The storm lingered over the British territory longer than initially forecast by the Bermuda Weather Service.
Early afternoon, its eye was located west of Bermuda, which lies about 650 miles (1,050 km) east of the United States, according to the U.S. National Hurricane Center (NHC).
It was picking up speed, hitting a maximum sustained speed of 105 miles per hour with higher gusts but moving gradually north-northeastward from the Atlantic archipelago and into open water, NHC said.
Swells were reaching parts of the Leeward Islands, the Greater Antilles, the Bahamas, Bermuda and the east cost of the United States, the Miami-based center said.
Another hurricane, Sally, was headed toward the U.S. Gulf Coast on Monday.
With islanders staying inside, there were no immediate reports of damage, a witness said.

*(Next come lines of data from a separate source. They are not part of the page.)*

Simulation summary

When the reaction Ti(CH3CH(CH3)O)2* + H* → Ti(CH3CH(CH3)O)* + CH3CH(CH3)OH* on N/Ti-terminated TiN(100) is calculated with rev-vdW-DF2, the Ti-O bond length in the transition state (breaking bond) is 3.52 Å, the length of the forming O-H bond in the transition state is 0.99 Å, the absolute value of the transition-state imaginary frequency, frozen slab is 84 cm^-1, the q$_{ads}$(TS), net Bader charge is 0.16 e and the ZPVE correction to the forward barrier height is 0.12 eV.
Within PET-MAD-S 1.6 (machine-learned potential), an As substitutional on Ge in GeSi5 in C2/m, no. 12 (sublattice concentration 1/6) is found to have a substitutional energy of 0.07 eV.

A Si substitutional on In in HgInGaTe4 (mercury indium gallium telluride) in I-4, no. 82 (sublattice concentration 1/5) was studied in r2SCAN+rVV10 (remark: doubtful: it includes the strain energy of another functional's geometry), where its substitutional energy equals 1.71 eV.

Within MACE-MPA-0 (machine-learned potential), a Sn substitutional on Sb in antiperovskite Ca3NSb (sublattice concentration 1/7) is found to have a substitutional energy of 1.39 eV.

Pb substituting for Al in GaAlN2 in R3m (1 in 7) was studied in GGA-PBEsol, where its substitutional energy equals 5.92 eV.

Within GGA-PBE, a Mg substitutional on In in 3R-copper indium oxide (sublattice concentration 1/7) is found to have a substitutional energy of -1.86 eV.

Within SevenNet-l3i5 (machine-learned potential), a Se substitutional on As (site 4 of 4) in In2Al3As4Sb in Cm, no. 8 (sublattice concentration 1/12) is found to have a substitutional energy of -0.22 eV.

A Zn substitutional on Al (next to 3 Al and 11 Li) in Li-Al compound Li5Al4 in C2/m, no. 12 (sublattice concentration 1/32) was studied in LDA (remark: doubtful: it includes the strain energy of another functional's geometry), where its substitutional energy equals -0.04 eV.

Within LDA, a F substitutional on O (4-fold site) in SrNbO3 (strontium niobium oxide) in C2/m, no. 12 (sublattice concentration 1/18) is found to have a substitutional energy of 1.14 eV.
{"compound": "Rb2Zn3Te2Se2", "space_group": "#5", "method": "hybrid DFT (HSE06)", "energy of formation [eV per atom]": -0.9}
{"compound": "SbAsO4", "space_group": "#11", "method": "hybrid DFT (HSE06)", "calculated least direct gap [eV]": 4.94}
{"compound": "ThBi intermetallic", "space_group": "#225", "method": "anisotropic Eliashberg theory in PBEsol", "superconducting temperature by anisotropic Eliashberg theory [K]": 0.1}
{"compound": "cesium molybdenum rhenium oxide (Cs9Mo6Re5O40)", "space_group": "#1", "method": "DFT (r2SCAN)", "bulk modulus [GPa]": 15, "shear modulus [GPa]": 6, "Young's modulus [GPa]": 16}
{"compound": "SbSeBr (antimony selenide bromide)", "space_group": "#62", "method": "an independent-particle absorption spectrum (r2SCAN+D4, shifted to HSE06's gap)", "remark": "by direct transitions alone, 0.35 eV above the indirect gap", "photon energy at which absorption reaches 1 per μm [eV]": 2.27}
{"compound": "IrTe2 (iridium ditelluride)", "space_group": "#12", "method": "DFT (r2SCAN)", "volume [Å³ per atom]": 24, "measured": "IrTe2 (C2): volume = 23.77 Å³/atom (100 K, diffraction)"}
{"compound": "Cs2O2 (caesium peroxide)", "space_group": "#71", "method": "r2SCAN with independent particles and HSE06's gap, at 589 nm", "birefringence at 589 nm, if that lies below the direct gap": 0.077, "refractive index at 589 nm, if that lies below the direct gap": 1.76}
{"compound": "PdPt2In6 intermetallic", "space_group": "#164", "method": "r2SCAN, for the best-conducting or the mean polarisation", "remark": "above a zero of ε1 at 2.61 eV that is too damped to count", "energy of the lowest plasmon for the best-conducting or the mean polarisation [eV]": 12.77}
Within DFT-HSE06, In4Al2P3As3 (space group P3m1) is found to have a cell volume per atom of 25 Å3/atom.

Within DFT-r2SCAN, Na3CrO4 (space group I-42m) is found to have a cell volume per atom of 15 Å3/atom.

orthorhombic ordered In0.25Ga0.25Al0.5P (space group P222) was studied in DFT-PBEsol, where its DOS near EF (about ±0.2 eV) equals 0.307 states/eV per atom.

Sc3Rh2Ag3 (space group P-62m) was studied in SevenNet-l3i5 (machine-learned potential), where its incompressibility equals 100 GPa.

Within MACE-MPA-0 (machine-learned potential), orthorhombic SSc3 (space group Cmcm) (+1.5% uniaxial strain along [010]) is found to have a cell volume per atom of 20 Å3/atom.

CaVS3 (space group Cmc21) was studied in WC, where its net spin moment equals 0.1 μB per atom.

tetragonal Al4CuMn (space group P4/mmm) was studied in PET-OMat-S (machine-learned potential), where its cell volume per atom equals 14 Å3/atom.

InGa2N2Sb (space group P3m1) (on the lattice of InAl2N2Sb) was studied in N12-SX, where its DOS near EF (about ±0.2 eV) equals 0.129 states/eV per atom.

monoclinic PtS6Se2Zr3 (space group C2/m) was studied in DFT-HSE06, where its computed min. direct gap equals 1.329 eV.

Within PET-OMat-S (machine-learned potential), tetragonal Co3Si5W (space group I-4m2) is found to have a formation energy from the elements of -0.4 eV/atom.

triclinic NaC9H7O7 (space group P-1) (-0.5% uniaxial strain along [001]) was studied in PET-OMAD-S (machine-learned potential), where its cell volume per atom equals 10 Å3/atom. Experiment gives unstrained NaC9H7O7 (P-1) a volume of 10.08 Å³/atom (296 K, diffraction).

Within N12, tetragonal Mn2Zn3Zr (space group P4/mmm) is found to have a cell volume per atom of 15 Å3/atom.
[hybrid DFT (HSE06)] PrSBr (P21/c) (remark: 4f levels left out): theoretical energy band gap = 3.5 eV
[r2SCAN+rVV10] Y6Au2TeSe3 (C2/m): average QTAIM charge of Y = 1.74 e, average QTAIM charge of Au = -2.13 e, average QTAIM charge of Te = -1.49 e, average QTAIM charge of Se = -1.57 e
[r2SCAN+U] Mg4FeO5 (P-1): elastic tensor component C11 = 339 GPa, elastic tensor component C12 = 73.3 GPa, elastic tensor component C13 = 93.2 GPa, elastic tensor component C22 = 349 GPa, elastic tensor component C23 = 91.9 GPa, elastic tensor component C33 = 312 GPa
[DFT (r2SCAN)] Fe3GaB (C2/m): incompressibility = 164 GPa
[DFT (r2SCAN)] AlB2-type LuB2: absorptive part of the interband relative permittivity at 3 eV = 7.4, absorptive part of the interband relative permittivity at 5 eV = 6.6
[DFT (r2SCAN)] La3Cu2In9 (Immm): R(450 nm) = 57 %, R(550 nm) = 58 %, R(633 nm) = 59 %, R(650 nm) = 60 %
[hybrid DFT (HSE06)] CoZrF6 (R-3m): theoretical minimum direct band gap = 5.12 eV
[r2SCAN+rVV10] Ca2Sc3Bi4 (P21/c): magnetic moment = 0.1 μB per atom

First-principles data

TaW5 (C2/m, no. 12)
functional: r²SCAN
ΔEf: -0.1 eV atom⁻¹

MgAl2O4 (R3m)
functional: r²SCAN
ΔEf: -3.2 eV atom⁻¹
measured: MgAl2O4 (spinel, Fd-3m): formation enthalpy -2300.3 kJ/mol (298 K, assessed for consistency with phase equilibria)

TiPtZn (P-62m, no. 189)
functional: r²SCAN
ΔEf: -0.8 eV atom⁻¹

cuprous tetrafluoroborate (P21/c, no. 14)
functional: r²SCAN
ΔEf: -2.4 eV atom⁻¹

KBiZnTe3 (P21/m)
functional: r2SCAN+rVV10
ΔEf: -0.6 eV atom⁻¹

TeS (P1)
functional: r2SCAN+rVV10
ΔEf: 0.0 eV atom⁻¹

K4BiNp3S8 (R-3m, no. 166)
functional: r2SCAN+rVV10
ΔEf: -1.7 eV atom⁻¹

ScMg2Rh (P4mm, no. 99)
functional: r²SCAN
ΔEf: -0.5 eV atom⁻¹

LaAu2As2 (I4/mmm)
functional: r²SCAN
ΔEf: -0.6 eV atom⁻¹

Ca3Pt3Al8 (C2/m, no. 12)
functional: r²SCAN
ΔEf: -0.8 eV atom⁻¹

C30H22N8O2 (P-1, no. 2)
functional: r2SCAN+rVV10
ΔEf: 0.0 eV atom⁻¹

C24H28O11S2 (C2, no. 5)
functional: r2SCAN+rVV10
ΔEf: -0.4 eV atom⁻¹

Rb2NpCl2F4 (C2/m)
functional: r2SCAN+rVV10
ΔEf: -3.1 eV atom⁻¹

KTlPo2 (I4/mcm, no. 140)
functional: r2SCAN+rVV10
ΔEf: -0.5 eV atom⁻¹

Li2Ba2CeO5 (C2/m, no. 12)
functional: r²SCAN
ΔEf: -2.9 eV atom⁻¹

Sc3Bi2Se (Fddd)
functional: r²SCAN
ΔEf: -1.1 eV atom⁻¹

r2SCAN with spin–orbit coupling run on Na6ZrO5 (space group I4mm) finished: r2SCAN gap with the coupling = 3.21 eV
r2SCAN with spin–orbit coupling run on LiCu2AsS4 (space group I-42m) finished: r2SCAN gap with the coupling = 0.81 eV
r2SCAN with spin–orbit coupling run on Cs₂SrBr₃Cl (space group Immm) finished: r2SCAN gap with the coupling = 4.99 eV
r2SCAN with spin–orbit coupling run on KSr2ScCl8 (space group P2/m) finished: r2SCAN gap with the coupling = 4.11 eV
r2SCAN with spin–orbit coupling run on Rb₃Tl₃PbO₈ (space group R3̄m) finished: r2SCAN gap with the coupling = 1.32 eV
r2SCAN with spin–orbit coupling run on Y₇ScO₁₂ (space group C2/c) finished: r2SCAN gap with the coupling = 4.53 eV
r2SCAN with spin–orbit coupling run on C₂H₄N₆O (space group Pnn2) finished: r2SCAN gap with the coupling = 3.89 eV
r2SCAN with spin–orbit coupling run on BaY₂S₄ (space group Cmcm) finished: r2SCAN gap with the coupling = 1.65 eV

Calculated properties

With DFT (r2SCAN), we obtain for an O atom (bonded to 2 Ga and 1 Zn; 2.88 Å from the defect) at an O vacancy holding one H (charge +1; as H on metal; the missing O was bonded to 1 Ga and 2 Zn; nearest metals Zn at 2.1 Å, Ga at 2.2 Å, Zn at 2.5 Å, Zn at 3.3 Å and Ga at 3.8 Å) in reduced-density amorphous InGaZnO₄ (ρ = 5.53 g cm⁻³) (remark: not checked against measurements; a learned potential made the glass; includes a lasting rearrangement of the glass; without the cell's charged background, about 0.2 eV higher per unit of positive charge; with the core hole its sign may differ) an O 1s XPS binding energy shift (initial-state approximation) referenced to the mean of all O sites in the defect-free film of -0.37 eV and a change in the atom's initial-state O 1s binding energy on introducing the defect of -0.11 eV.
Simulation summary

[SOGGA] Ti2TaSi6 in C222: mean density of states in a window of roughly ±0.4 eV centred on EF = 0.318 states/eV per atom
[PBEsol] Au2CuIn2Sn in P-4m2, No. 115: mean density of states in a window of roughly ±0.4 eV centred on EF = 0.369 states/eV per atom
DFT results

GeCrTe3 (R-3), sheet, 1 layer by HSE06 → calculated bandgap energy 0.99 eV; vs experimental value: bulk GeCrTe3 (R-3): band gap 0.6 eV (indirect, approximate)
monoclinic WSeS (C2/m), sheet, 4 layers by HSE06@PBE → calculated bandgap energy 1.59 eV; vs experimental value: WSeS (P3m1): optical gap 1.9 eV (film, 1 layer, 0 K, photoluminescence)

Simulation summary

[PBEsol] Zr₂Ni₂Sb, (100) slab, thickness: approx. 10 Å, indexing: ordered cell, substitution: Co for outermost Ni: WF = 3.58 eV
[LDA] Li2Mg2BiAs (P-4m2): G_VRH = 30.59 GPa, Young's modulus E in the Hill approximation = 74.32 GPa, single-crystal elastic constant C11 = 86.47 GPa, single-crystal elastic constant C12 = 17.45 GPa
DFT results

PET-OMAD-S (machine-learned potential) run on Lu-Sc-Zn-In compound LuScZnIn (I4/mmm, No. 139) finished: bulk modulus = 70 GPa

{"compound": "pristine Co(0001)", "system": "ordered monolayer of the phosphonic acid C8H19O3P (R-PO(OH)2 → RPO3H* + ½ H2, R = octyl), 1-molecule cell, 3.81 molecules/nm²", "method": "BEEF-vdW on rev-vdW-DF2 geometries", "remark": "not checked against measurements; uncertain by about 0.2 μB", "change in spin moment of the ferromagnetic slab upon adsorption [μB per molecule]": 0.1}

DFT results

[DFT (r2SCAN)] BaFeAlTe4 in Imm2: theoretical bandgap = 0.00 eV
[r2SCAN+U] FeMoO5 in P-1: theoretical bandgap = 1.15 eV
[DFT (r2SCAN)] ordered Sn2GeSb0.5As1.5 in P3m1: net magnetization = 0.00 μB per atom
[DFT (r2SCAN)] CuPdF6 in R-3: cell volume per atom = 11.9 Å³ per atom
[DFT (r2SCAN)] GdH3 in Fm-3m: cell volume per atom = 8.9 Å³ per atom [experiment: GdH3 (P-3c1): volume 10.13 Å³/atom (diffraction)]
[DFT (PBE)] VS in P6_3/mmc: cell volume per atom = 13.3 Å³ per atom [experiment: VS (Pnma): volume 14.11 Å³/atom (diffraction)]
[constrained RPA (on r2SCAN's bands without spin)] Li2CuO2 in C2/m: ratio (cost of electron transfer between two ions)/(orbital broadening by hopping) = 4.70, frontier d-band interaction-to-bandwidth ratio U/W (cRPA) = 3.82, on-site Coulomb repulsion U in the frontier d bands from constrained RPA = 4.1 eV
[DFT (r2SCAN)] NaAg3SeS in P-6m2: net magnetization = 0.00 μB per atom
[DFT (r2SCAN)] KSi3O2N3 in R3: E_form = -1.67 eV atom⁻¹
[DFT (r2SCAN)] Na2AgP in Cmcm: net magnetization = 0.00 μB per atom
[hybrid DFT (HSE06)] TlFeF6 in R-3: E_form = -2.26 eV atom⁻¹
[DFT (r2SCAN)] Li4MnO3 in I-4m2: E_form = -1.95 eV atom⁻¹
[hybrid DFT (HSE06)] Ba2ZrSnO6 in Fm-3m: theoretical bandgap = 5.94 eV [experiment: BaZr0.5Sn0.5O3 (alloy, Pm-3m): band gap 4.2 eV (UV-vis diffuse reflectance at room temperature)]
[DFT (r2SCAN)] Li3BN2 in C2/m: cell volume per atom = 9.2 Å³ per atom [experiment: Li3BN2 (P42/mnm): volume 9.45 Å³/atom (diffraction)]
[DFT (PBEsol)] SmCu5Sn in Pnma: energy to promote an f electron to empty band states (Hubbard-I limit) = 5.4 eV
[DFT (r2SCAN)] AgAl5S8 in F-43m (remark: without LO-TO splitting): highest Γ-point phonon frequency = 473 1/cm
[r2SCAN+D4] Pt2GaI7 in I4_1: net magnetization = 0.00 μB per atom
[hybrid DFT (HSE06)] SrMgMnN2 in P-3m1: theoretical bandgap = 1.34 eV
[DFT (PBE)] TaSe2 in C2/m: net magnetization = 0.00 μB per atom
[DFT (r2SCAN)] Ac2MnTcO6 in Pmna: theoretical bandgap = 0.00 eV
[hybrid DFT (HSE06)] Cs2KGaP2 in Ibam: theoretical bandgap = 1.63 eV
[DFT (r2SCAN)] Tl3LuI6 in C2: cell volume per atom = 47.4 Å³ per atom
[DFT (r2SCAN)] Sr2CrRuO6 in P63mc: E_form = -2.40 eV atom⁻¹
[DD-r2SCANH with spin-orbit coupling] ReSeS in F-43m: lowest direct band-to-band transition energy minus band gap in DD-r2SCANH = 0.43 eV
[r2SCAN+rVV10] RbSb in P2_1/c: energy liberated on incorporation of O2 = 5.67 eV per molecule, first-step O2 uptake by mass = 6.4 %
[DFT (r2SCAN)] ordered BaCd1.5Zn0.5 in P2_1/m: cell volume per atom = 30.3 Å³ per atom
[vdW-DF-cx] Zr2NTe2 in P-3m1: ρ_calc = 7.21 g/cc, energy relative to competing phases = 117 meV atom⁻¹, D(EF) = 0.43 per eV per atom
[r2SCAN+rVV10] SrPbU2O8 in R-3m: E_form = -3.10 eV atom⁻¹
[r2SCAN+U+rVV10] Tl3VI6 in R3: ρ_calc = 5.85 g/cc, energy relative to competing phases = 69 meV atom⁻¹
[r2SCAN+U] K2NiF6 in Fm-3m: E_form = -2.42 eV atom⁻¹ [experiment: formation enthalpy -1963 kJ/mol (at 298 K, by solution calorimetry)]
[DFT (r2SCAN)] TaVB4 in P6/mmm: shear modulus = 236 GPa, Young modulus = 563 GPa
[DFT (r2SCAN)] Fe5Al3O12 in Pc: net magnetization = 0.00 μB per atom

Computed values

According to PBEsol, orthorhombic Ta3 W1 [Cmcm, #63] (lattice parameters set to V₃W values) has an electron-phonon coupling parameter of 0.480 and an electron mean free path (EMFP) at room temperature of 9.866 nm.

At the r2SCAN level, orthorhombic Ir1 Ta1 [Cmcm, #63] shows an electron-phonon coupling parameter of 0.616 and an electron mean free path (EMFP) at room temperature of 6.901 nm.

According to r2SCAN, LaYGa2 [Amm2] has an electron-phonon coupling parameter of 0.398 and an electron mean free path (EMFP) at room temperature of 3.628 nm.

According to PBEsol, orthorhombic CoGe₂ (cobalt digermanide) [Pnnm, #58] has an electron-phonon coupling parameter of 0.489 and an electron mean free path (EMFP) at room temperature of 4.117 nm.

According to r2SCAN, NbWAsP [Imm2] has an electron-phonon coupling parameter of 0.315 and an electron mean free path (EMFP) at room temperature of 8.151 nm.

According to r2SCAN, orthorhombic Ag3 Mo2 Rh3 [Amm2, #38] has an electron-phonon coupling parameter of 0.722 and an electron mean free path (EMFP) at room temperature of 2.022 nm.

According to PBEsol, orthorhombic Al1 B4 Zr1 [Pmma, #51] (periodic 2/2 multilayer) has an electron-phonon coupling parameter of 0.302 and an electron mean free path (EMFP) at room temperature of 15.19 nm.

At the r2SCAN level, orthorhombic Cu2 V1 W1 [Cmmm, #65] (lattice parameters set to VWIr₂ values) shows an electron-phonon coupling parameter of 0.771 and an electron mean free path (EMFP) at room temperature of 2.842 nm.

At the PBEsol level, orthorhombic IrB (iridium monoboride) [Cmcm, #63] (lattice parameters set to NiB values) shows an electron-phonon coupling parameter of 0.934 and an electron mean free path (EMFP) at room temperature of 4.542 nm.

At the r2SCAN level, orthorhombic Mg6 Sn1 Zn1 [Amm2, #38] shows an electron-phonon coupling parameter of 0.491 and an electron mean free path (EMFP) at room temperature of 8.480 nm.

According to PBEsol, cubic ordered Hf₀.₅Zr₀.₅Re₂ [F4̄3m, #216] (remark: doubtful) has an electron-phonon coupling parameter of 1.435 and an electron mean free path (EMFP) at room temperature of 1.470 nm.

At the PBEsol level, monoclinic Al2 Mo3 Ta1 Ti2 [C2, #5] (remark: doubtful) shows an electron-phonon coupling parameter of 1.144 and an electron mean free path (EMFP) at room temperature of 1.227 nm.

Compound & Symmetry & Functional & Electronic DOS in a window of about ±0.2 eV centered on the Fermi energy [states/eV per atom] & Average electron speed at the Fermi level [10⁵ m/s] & Relative energy vs. the I4/mmm polymorph [meV per atom] \\
\hline
WZnAl2 & Pmm2 & r2SCAN & 0.405 & 5.012 & 128.8 \\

Calculated properties

* ZrHfO4 (space group P-1), B dopant on a Hf site (B_{Hf}), alloy with ordered site occupancies: r2SCAN shortest B–O separation, defect charge +3 1.40 Å, displacement of B from the lattice site in charge state +3 1.25 Å, shortest B–O separation, defect charge 0 1.37 Å, displacement of B from the lattice site in charge state 0 1.29 Å
* interstitial H in amorphous In-Ga-Zn oxide (In:Ga:Zn = 2:1:1), mean over 8 sites with 3 In around the hydroxyl's O: HSE06 (remark: a learned potential made the glass; not checked against measurements) lowest single-hop oxygen-to-oxygen proton migration barrier, charge +1 0.75 eV
* dried amorphous SiO2, with strained, exposed Si and 1.4 free OH per nm², C atom (in C4H8O; bonded to 3 H and C) of reacted butanal (inserted into a surface Si-O bond), coverage 0.69 per nm²: PBEsol ΔSCF on r2SCAN+rVV10 geometries (remark: its lab check passed, but had no case like this; one small patch, and a learned potential made the glass; the surface is metastable, as it has a lower form; other products may be lower) binding energy Eb of the carbon 1s level with respect to the vacuum level of the surface without adsorbates (calibrated to one measured line) 290.24 eV
* the second intermediate in the aqueous oxidation of the Ge-Si bond of GeH(SiH3)(OH)-SiH3 (a cluster model of SiGe) by H2O2, 3 further explicit waters, etchant at 1 mol/L, multistep oxidation; at this point: with the bond broken and nothing in its place: ωB97M-V/SMD//B3LYP-D4 central Ge atomic charge (IAO) 0.02 e, IAO partial charge of the leaving silicon atom 1.01 e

[PBE] TiZrLaLiO₆ [P2/m] (remark: doubtful): directional harmonic mean hole mass ⟨1/mh*⟩⁻¹ = 1.661 m0
[PBE] NiAs-type chromium monotelluride [P6₃/mmc]: a = 4.117 angstrom, cell parameter along the c axis = 6.262 angstrom, theoretical density = 6.490 g cm⁻³, mean nearest-neighbour (NN) spacing = 2.846 angstrom, minimum distance from Cr to its nearest neighbors = 2.846 angstrom, longest center-to-vertex distance in the Cr coordination polyhedron = 3.131 angstrom; vs expt.: a = 3.981 Å
[MACE-MPA-0 (machine-learned potential)] VNb₄C₂N₃ [P6̄m2]: elastic stiffness coefficient c44 = 102.5 GPa, Poisson's ratio (Voigt–Reuss–Hill average) = 0.327, longitudinal wave velocity of the polycrystalline aggregate = 8.505 km s⁻¹, speed of sound (shear waves, polycrystal) = 4.316 km s⁻¹, elastic Debye temperature θD = 651.1 K
[PBE] GaTlSSe, nanosheet: a = 3.892 angstrom, mean nearest-neighbour (NN) spacing = 2.561 angstrom, out-of-plane distance between the outermost atoms = 5.109 angstrom
[PBE] RuCuGa4 [Pmmm], +1.5% biaxial strain in the (001) plane, other dimensions held: N(E) within ~0.2 eV of EF = 0.362 states/eV per atom
[PBE] Pt₅Co₄Fe₃ [Pmmm]: N(E) within ~0.4 eV of EF = 0.890 states/eV per atom, electron spin polarization in an energy window around EF = -49.71 %, highest spin moment of any atom = 3.078 μ_B
[PBEsol] Mg4PbP2Bi2 [P4/mmm]: N(E) within ~0.2 eV of EF = 0.602 states/eV per atom
[PBE+D3(BJ)] Fe2SeTe [P4/nmm], +2% uniaxial strain along [110]: calculated band gap = 0.00 eV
Ga6PAs2Sb3 (space group No. 8); PBEsol; computed HOMO-LUMO gap: 0.000 eV
Sr3V2AsO7 (space group No. 8), dopants close together; PBEsol0; computed HOMO-LUMO gap: 2.011 eV
Ba3Au2Zn2As4 (space group P-3m1), neutral As vacancy (3-fold site), 33-atom cell; optPBE-vdW; computed HOMO-LUMO gap: 0.000 eV
In2Ga5As2Sb5 (space group No. 1), Ge-for-Ga substitution (GeGa) (site 2 of 5), 1 of 10 replaced; r2SCAN; computed HOMO-LUMO gap: 0.000 eV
Computed values

Sr2Sc2Sn2O (I4/mmm) | r2SCAN+rVV10 | ρ_calc: 4.93 g/cc | signed distance to the hull of all other phases (positive above): -43 meV atom⁻¹ | cohesion energy: 4.73 eV/atom | DOS at the Fermi level: 0.05 per eV per atom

At the r2SCAN+D3 level, C49 Si2Zr shows a formation energy of -0.70 eV/atom. In the lab, it shows a formation enthalpy of -159.4 kJ/mol (orthorhombic, 298 K).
DFT results

ZnSiO3 (Cm, No. 8), -2% axial strain in the [001] direction | DFT-PBEsol | a-axis length: 12.21 Å | cell parameter along the b axis: 2.795 Å | c-axis lattice parameter: 6.072 Å | density ρ: 4.712 g cm⁻³ | ⟨d_NN⟩: 1.739 Å | shortest Si–X distance (X in the first shell): 1.618 Å [experiment: unstrained ZnSiO3 (ilmenite, R-3): density 5.253 g/cm³ (X-ray density, powder X-ray diffraction)]
Ag3In4 intermetallic (I4/mmm, No. 139), -1.5% axial strain in the [001] direction | DFT-r2SCAN | a-axis length: 3.379 Å | c-axis lattice parameter: 26.90 Å | density ρ: 8.466 g cm⁻³ | ⟨d_NN⟩: 3.003 Å | shortest In–X distance (X in the first shell): 2.955 Å | maximum distance from In to its first-shell neighbors: 3.379 Å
Simulation summary

Within optB86b-vdW on r2SCAN geometries, a Si substitutional on Al (Si_Al) in ruthenium aluminide (Pm-3m) (rich limits from the elemental reference phases or the onset of spontaneous vacancy formation, neglecting secondary compound phases) (remark: not checked against measurements) is found to have a heat of solution of bulk silicon at the Ru-rich limit of -1.63 eV and a heat of solution of bulk silicon at the Al-rich limit of -0.37 eV.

6H-SiC (space group P63mc), started as P63mc by SCAN (remark: doubtful: it includes the strain energy of another functional's geometry) => relative energy vs. the R3m polymorph -727.7 meV per atom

But a spokesperson for BELCO, the local electricity company, said 25,222 customers out of 36,000 lost power. It was only partly restored in the afternoon.
Ann Botelho, one of the residents who lost power, said lights went off just before 8 a.m. local time and did not return until about 5 p.m.
"The back side of the storm is always the worst," she said in reference to heavy rains.
Lt Col Benjamin Beasley, command of the Royal Bermuda Regiment, said soldiers starting road cleanups at 3 p.m. to ensure there was at least one working lane on every major road.
"We are not through it yet," he said, adding that the island is now watching tropical storms Vicky and Teddy.
Both are currently in the Atlantic basin. While Vicky is weakening, Teddy is strengthening and expected to become a hurricane on Tuesday.